For those not steeped in the business-speak, the reference to “high quality content” is a euphemism for industrially produced content. Popular YouTube stars, for example, despite being on the cover of major magazines (e.g., Variety, Bloomberg) are not “high quality content.” That term is reserved for the “professionals.” The complaint, therefore, is that blogs and user-generated content are disrupting the established media business model. That’s right — bloggers will result in a “more vexatious level of dialogue.” (Query whether a topless photo peddling, phone-hacking, confusing-who-invented-the-Internet-when-politically-convenient publisher is the best barometer of “quality of discourse” in news.)
The timing of Thomson’s hostility of Internet-induced competition is poor. Only a day earlier, Ernst & Young reported that that all established media industries are profiting, many quite handsomely, from the rise digital platforms. According to E&Y, “digital is very much driving profits now, instead of disrupting it.” According to the Washington Post, “[t]he Internet isn’t killing media anymore. It’s helping it make a killing in profits.” It does not reflect particularly well on News Corp to bemoan disruption even as analysts proclaim that its industry peers are making a killing off it.
This isn’t the only accusation from Thomson that suffers from poor timing. He writes:
“With video, Google routinely displays YouTube results at the top of its search pages, even if YouTube is not the original source of that content – the reason for that bias is that YouTube gets a cut of the revenue and takes income away from the company or person who created and posted that video.”
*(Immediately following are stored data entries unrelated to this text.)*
spinel MnFe2O4 (Fd-3m)
functional: vdW-DF2
elastic constant C33: 187 GPa
elastic constant C44: 68.4 GPa
elastic constant C66: 68.4 GPa

TbB₄ (terbium boride) (P4/mbm, No. 127)
functional: r²SCAN+D3
elastic constant C33: 468 GPa
elastic constant C44: 123 GPa
elastic constant C66: 144 GPa

wolframite-type MgWO₄ (P2/c, No. 13)
functional: vdW-DF-cx
elastic constant C33: 277 GPa
elastic constant C44: 75.4 GPa
elastic constant C66: 46.0 GPa

Ti₂GeC MAX phase
functional: revTPSS
elastic constant C33: 314 GPa
elastic constant C44: 134 GPa
elastic constant C66: 113 GPa

Fe2As (P4/nmm)
functional: r2SCAN
elastic constant C33: 195 GPa
elastic constant C44: 22.4 GPa
elastic constant C66: 51.8 GPa

Au
functional: HSEsol
elastic constant C33: 191 GPa
elastic constant C44: 41.3 GPa
elastic constant C66: 41.3 GPa
experimental value: C44 = 42 GPa (fcc)

Ti2CS (P63/mmc)
functional: vdW-DF3-opt2
elastic constant C33: 369 GPa
elastic constant C44: 172 GPa
elastic constant C66: 122 GPa

Bi₂Ge₃O₉ (P6₃/m, No. 176)
functional: r²SCAN+D4
elastic constant C33: 84.0 GPa
elastic constant C44: 31.3 GPa
elastic constant C66: 48.2 GPa

β-K2SO4-type Tl₂SeO₄
functional: r2SCAN
elastic constant C33: 29.4 GPa
elastic constant C44: 6.1 GPa
elastic constant C66: 8.8 GPa

β-AgI (P6₃mc, No. 186)
functional: HSE06+D3
elastic constant C33: 45.3 GPa
elastic constant C44: 3.4 GPa
elastic constant C66: 3.4 GPa
experimental value: C33 = 35.4 GPa (β, single crystal, 298 K, constant electric field), C44 = 3.73 GPa (β, single crystal, 298 K, constant electric field), C66 = 3.99 GPa (wurtzite, 298 K)

γ-TiAl
functional: AM05
elastic constant C33: 176 GPa
elastic constant C44: 124 GPa
elastic constant C66: 40.5 GPa

rhombohedral LaAlO₃ (R3̄c, No. 167)
functional: optB88-vdW
elastic constant C33: 378 GPa
elastic constant C44: 115 GPa
elastic constant C66: 93.4 GPa
experimental value: C33 = 411 GPa (Brillouin scattering and ultrasound), C44 = 121 GPa (Brillouin scattering and ultrasound), C66 = 93 GPa (Brillouin scattering and ultrasound)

formula & space group & experimental value & method & static dielectric constant ε0 \\
\hline
RuAs2O6 & P-31m & - & r²SCAN & 10.7 \\
NbO2F & #156 & NbO2F (alloy, Pm-3m): static permittivity 80 (film, impedance analyser) & r²SCAN & 60.4 \\
Rb2Mo3O10 & C2/c & - & r²SCAN & 7.7 \\
AlCl3 & C2/m & - & r²SCAN+rVV10 & 5.4 \\
zincblende GaP & - & static permittivity 11.1 (zincblende, 298 K) & HSE & 11.0 \\
AlSbO4 & I41md & AlSbO4 (P42/mnm): static permittivity 6.3 (ceramic, at 4 GHz) & r²SCAN & 10.4 \\
Sc2Te3 & #71 & - & r²SCAN+rVV10 & 23.4 \\
TiOF2 & #6 & - & HSE & 16.2 \\
Na2Ca(CO3)2 & #148 & - & r²SCAN & 6.9 \\
svyatoslavite (CaAl2Si2O8) & - & CaAl2Si2O8 (anorthite, P-1): static permittivity 6.88 & r²SCAN & 6.0 \\
Sr(SCN)2 & #12 & - & r²SCAN & 7.3 \\
CdInGaTe4 & #82 & - & r²SCAN+rVV10 & 11.6 \\
NbVO5 & #75 & - & r²SCAN & 26.3 \\
KGe3P3 & #26 & - & r²SCAN+rVV10 & 9.1 \\
HfNF & Pmmn & - & r²SCAN+D4 & 23.0 \\
Cs2O & P-3m1 & - & r²SCAN+rVV10 & 11.2 \\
DFT-PBE predicts that AlSrNaP2 (P2_1/c, monoclinic) has a mean atomic volume of 23 A^3/atom.

DFT-r2SCAN predicts that Pb2MgWO6 (Fm-3m) has a mean atomic volume of 13 A^3/atom. Experiment gives Pb2MgWO6 (Pnma) a volume of 12.88 Å³/atom (diffraction).

DFT-r2SCAN gives Co3Ge (P6_3/mmc, hexagonal) a mean atomic volume of 11 A^3/atom.

r2SCAN+rVV10 predicts that Pd2CsSb2 (C2/m, monoclinic) has a mean atomic volume of 30 A^3/atom.

r2SCAN+U gives KMnSi2O6 (C2/c) a mean atomic volume of 11 A^3/atom.

DFT-r2SCAN predicts that beta-CrAsO4 has a mean atomic volume of 11 A^3/atom.

DFT-r2SCAN predicts that rhombohedral Fe7Th2 (R-3m, rhombohedral) has a mean atomic volume of 16 A^3/atom. In experiments on Fe7Th2 (P63/mmc), the volume is 16.08 Å³/atom (diffraction).

DFT-r2SCAN gives HfK2O3 (Immm, orthorhombic) a mean atomic volume of 15 A^3/atom.

DFT-PBE predicts that Y2NHCl2 (Ibam, orthorhombic) has a mean atomic volume of 17 A^3/atom.

DFT-r2SCAN predicts that Ir4Ca3Si4 (I-43m, cubic) has a mean atomic volume of 19 A^3/atom. In the lab, it shows a volume of 18.55 Å³/atom (diffraction).

DFT-HSE06 predicts that ThNF (R-3m, rhombohedral) has a mean atomic volume of 16 A^3/atom.

DFT-r2SCAN predicts that NbKF6 (P-31c, trigonal) has a mean atomic volume of 22 A^3/atom. In experiments on NbKF6 (P-4c2), the volume is 16.85 Å³/atom (diffraction).

r2SCAN+U gives V3Li3O8 (R-3m, rhombohedral) a mean atomic volume of 10 A^3/atom.

DFT-HSE06 gives Be2YLiF8 (I-4m2, tetragonal) a mean atomic volume of 11 A^3/atom.

DFT-PBE gives HfMgLi2O4 (I-4m2, tetragonal) a mean atomic volume of 10 A^3/atom.

DFT-PBE predicts that Ti3NdSb4 (Fmmm, orthorhombic) has a mean atomic volume of 23 A^3/atom.

DFT-r2SCAN predicts that ArTl2SiF6 (I4/mmm, tetragonal) has a mean atomic volume of 18 A^3/atom.

r2SCAN+U gives BaNiO2 (P21/m) a mean atomic volume of 16 A^3/atom. As measured, BaNiO2 (Cmcm) has a volume of 15.66 Å³/atom (diffraction).

DFT-r2SCAN gives K2CsSb (Fm-3m, cubic) a mean atomic volume of 40 A^3/atom.

r2SCAN+D4 gives C5H7S2Br (P-1, triclinic) a mean atomic volume of 12 A^3/atom.

DFT-PBE gives Sn2Cs2O3 (I2_13, cubic) a mean atomic volume of 27 A^3/atom. Measurements on Sn2Cs2O3 (Pnma) find a volume of 26.63 Å³/atom (diffraction).

r2SCAN+U+rVV10 predicts that Fe2(OH)2F4·3H2O (C2, monoclinic) has a mean atomic volume of 9 A^3/atom.

r2SCAN+rVV10 predicts that Bi2Li11I5 (R3m, rhombohedral) has a mean atomic volume of 27 A^3/atom.

r2SCAN+rVV10 gives C8P4S3 (Cm, monoclinic) a mean atomic volume of 19 A^3/atom.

Simulation summary

monoclinic hafnium niobium sulfide (HfNbS₄) (P2/m, No. 10), sheet, 1-layer
functional: DFT (LDA)
remark: doubtful
D(E) averaged from about 0.2 eV below to about 0.2 eV above EF: 0.409 states/eV per atom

DFT results

According to PBEsol, the (010) surface of orthorhombic Ga$_2$AlP$_2$As (Imm2) (film thickness 7.8 Å) has a surface energy σ of 0.8 J m⁻².

At the r2SCAN level, the (100) surface of orthorhombic BaH$_2$ (Pnma) (film thickness 6.6 Å) shows a surface energy σ of 0.4 J m⁻².

According to r2SCAN, the (11$\bar{2}$0) surface of trigonal GaAl$_2$Sb$_3$ (P3m1) (film thickness 8.7 Å) has a surface energy σ of 0.6 J m⁻².

According to PBE+D4, the (110) surface of cubic LiH (Fm$\bar{3}$m) (film thickness 7.0 Å) has a surface energy σ of 0.9 J m⁻².

At the r2SCAN+rVV10 level, the (010) surface of β-NaFeO2-type LiInSe$_2$ (film thickness 17.1 Å) shows a surface energy σ of 0.5 J m⁻².

At the SevenNet-0 (machine-learned potential) level, the (100) surface of monoclinic Mg$_2$Ti$_3$O$_8$ (C2/m) (film thickness 4.9 Å) shows a surface energy σ of 0.8 J m⁻².

At the r2SCAN+SOC level, the (100) surface of tetragonal HfZrCu (I4mm) (film thickness 7.9 Å) (remark: doubtful: it includes the strain energy of another functional's geometry) shows a surface energy σ of 2.1 J m⁻².

According to PET-OMAD-S (machine-learned potential), the (11-20) surface of S (Pm-3m) (12.5 Å film) has a surface energy σ of 0.3 J m⁻².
Calculated properties

When an unsupported 8-cation-layer (011) slab cleaved from ferroelectric o-ZrO2 (Pca21) (polar axis c, with 1 HF taken up on each face per 38 Å² cell) is calculated with r2SCAN on r2SCAN+rVV10 geometries (remark: not checked against measurements; it may have no barrier to the lower form; sensitive to the arrangement of H; only metastable), the vacuum level difference between the polar faces (positive minus negative) is -1.80 eV. We ran LDA on r2SCAN+rVV10 geometries on an unsupported 8-cation-layer (101) slab cleaved from ferroelectric o-Hf0.5Zr0.5O2 (Pca21) (polar axis c, Hf and Zr in alternate planes, at -3% biaxial strain, with 1 × (OH⁻ added on the positive face and H⁺ added on the negative face) per 35 Å² cell) (remark: not checked against measurements; sensitive to the arrangement of H) and found that its vacuum level difference between the polar faces (positive minus negative) is -0.06 eV. We ran PBEsol on r2SCAN+rVV10 geometries on an unsupported 8-cation-layer (011) slab cleaved from ferroelectric o-HfO2 (Pca21) (polar axis c, 1×2 cell, with 3 × (F⁻ added on the positive face and O replaced by F on the negative face) per 74 Å² cell) (remark: not checked against measurements; it may have no barrier to the lower form; only metastable) and found that its vacuum level difference between the polar faces (positive minus negative) is 0.54 eV.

First-principles data

* Cl6 Hg1 Th1 in R3̄, no. 148: r2SCAN+rVV10 computed smallest direct gap 3.17 eV, computed Eg (with SOC) 3.14 eV
* Mo1 Na2 O6 U1 in P2₁/c, no. 14: HSE06 computed smallest direct gap 1.13 eV
* Cu1 Li1 Te2 Tl2 in Ibam, no. 72: r2SCAN+rVV10 computed smallest direct gap 0.67 eV, computed Eg (with SOC) 0.53 eV
* C9H10BF4NO2 in P-1: HSE06 computed smallest direct gap 3.73 eV, computed Eg (with SOC) 3.65 eV
* C₆H₄Br₂S₃ in P2₁/c, no. 14: HSE06 computed smallest direct gap 3.87 eV, computed Eg (with SOC) 3.82 eV
* C₆H₅N₃O₂ in P2₁2₁2₁, no. 19: HSE06 computed smallest direct gap 2.84 eV, computed Eg (with SOC) 2.61 eV
* Cu2 P1 S5 in P1, no. 1: HSE06 computed smallest direct gap 1.12 eV
* K3 La2 Se6 Tb1 in C2/m, no. 12: HSE06 (remark: 4f levels left out) computed smallest direct gap 3.21 eV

First-principles data

With HSE06 hybrid DFT, we obtain for HfAg5 (P4/mmm, #123) ((001) in-plane biaxial strain of -1%) (remark: without LO-TO splitting) a highest Γ-point phonon frequency of 156 cm^-1.

With HSE03, we obtain for ordered Si0.5Ge0.5 (R-3m, #166) a calculated energy band gap of 0.70 eV. In experiments on Si0.5Ge0.5 (alloy, amorphous), the optical gap is 1.45 eV (film, hydrogenated a-Si,Ge:H, about 50 at.% Ge, glow discharge, Tauc plot).

Calculations on SnGeSi (P-3m1, #164) with AM05 yield an enthalpy of formation of 0.10 eV per atom.

Calculations on GeSi3 (P-6m2) (-2% biaxial strain in the (0001) plane) with r2SCAN meta-GGA yield an elastic strain energy of 12.58 meV/atom and a ⟨σ∥⟩ (tension positive) of -4.975 GPa.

Calculated properties

## epsilon-FeSi, Cu-on-Fe substitution (Cu_Fe), 1 in 16
LDA results
computed energy gap between occupied and unoccupied states: 0.000 eV

## CdZn₂O₃ [Pm, #6], N-on-O substitution (N_O) (site 4 of 6), 8.33% N
BLYP results
computed energy gap between occupied and unoccupied states: 0.000 eV

## In8P5As3 [P3m1], neutral In vacancy (site 2 of 8), 48-atom cell
PBEsol0 results
remark: doubtful: the moment doesn't fit the electron count, so bands are partly filled on this k-mesh
computed energy gap between occupied and unoccupied states: 0.000 eV
net spin magnetisation per cell: 2 μB
highest spin magnetic moment among all atomic sites: 0.344 μB

## orthorhombic SrGe₂, neutral vacancy on the Ge sublattice (V_Ge) (site 1 of 3), 24-atom cell
r2SCAN results
computed energy gap between occupied and unoccupied states: 0.138 eV

## MgV₂HfO₆ [R3, #146], neutral vacancy on the O sublattice (v_O) (site 1 of 2), 40-atom cell
HSEsol results
computed energy gap between occupied and unoccupied states: 0.927 eV
net spin magnetisation per cell: 16 μB
highest spin magnetic moment among all atomic sites: 1.696 μB

## scrutinyite (PbO₂), Ge-on-Pb substitution (Ge_Pb), 1 in 8
LAK results
computed energy gap between occupied and unoccupied states: 0.000 eV

## ramsdellite TiO₂, Au-on-Ti substitution (Au_Ti), 1 in 8
r2SCAN results
computed energy gap between occupied and unoccupied states: 0.544 eV

## ordered GaSe₀.₅S₀.₅ [P6̄m2, #187], Ge-on-Ga substitution (Ge_Ga) (site 2 of 4), 1 in 24
HSE12 results
computed energy gap between occupied and unoccupied states: 0.385 eV
highest spin magnetic moment among all atomic sites: 0.172 μB

## Mg₃Cd₂HgS₆ [P3m1, #156], Au-on-Hg substitution (Au_Hg), 1 in 4
HSE06 results
computed energy gap between occupied and unoccupied states: 0.000 eV

## AlBNP [R3m], neutral B vacancy, 64-atom cell
HSE06+D3(BJ) results
computed energy gap between occupied and unoccupied states: 0.000 eV

## Mg5NiO6 [C2/m], neutral Mg vacancy (site 1 of 3), 36-atom cell
HSE06 results
computed energy gap between occupied and unoccupied states: 0.000 eV
net spin magnetisation per cell: 4 μB
highest spin magnetic moment among all atomic sites: 1.504 μB

## Pd₈ON₁₅ [R3̄, #148], close pair
HSE06 results
computed energy gap between occupied and unoccupied states: 0.000 eV

## Na₂Pd₃O₄ [Immm, #71], neutral vacancy on the Na sublattice (V_Na), 36-atom cell
HSE06 results
computed energy gap between occupied and unoccupied states: 0.000 eV

## K₂Li₄AsSb [Pmm2, #25], Si-on-Sb substitution (Si_Sb), 1 in 4
DD-PBE0 results
computed energy gap between occupied and unoccupied states: 0.851 eV
net spin magnetisation per cell: 1 μB
highest spin magnetic moment among all atomic sites: 0.326 μB

## Ag₄Cd₂Sn₂Te₇Se [Cm, #8], far pair
LDA results
computed energy gap between occupied and unoccupied states: 0.000 eV

## BaOsF₆ [R3̄m, #166], Sr-on-Ba substitution (Sr_Ba), 1 in 4
HSE06 results
computed energy gap between occupied and unoccupied states: 2.180 eV
net spin magnetisation per cell: 8 μB
highest spin magnetic moment among all atomic sites: 1.251 μB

Yet no sooner had he dispatched his letter than Rupert Murdoch happily tweeted about his YouTube surfing, pointing out Fox’s Simpsons content on YouTube as “hilarious” and “brilliant fun.” (Indeed, even as News Corp complains about YouTube, the News Corp YouTube channel sells The Simpsons episodes on the platform for $1.99.)
Ultimately, however, the News Corp salvo isn’t germane to DisCo simply because it sets a land-speed record for hypocrisy; that’s hardly new in policy circles. News Corp’s letter embodies yet another example of disruption discontent: established incumbents, threatened by disruptive innovation in the marketplace, seek to manipulate the regulatory apparatus to their advantage. Sadly, in times of disruption, even the self-proclaimed free marketeers are not immune from the siren song of regulatory manipulation.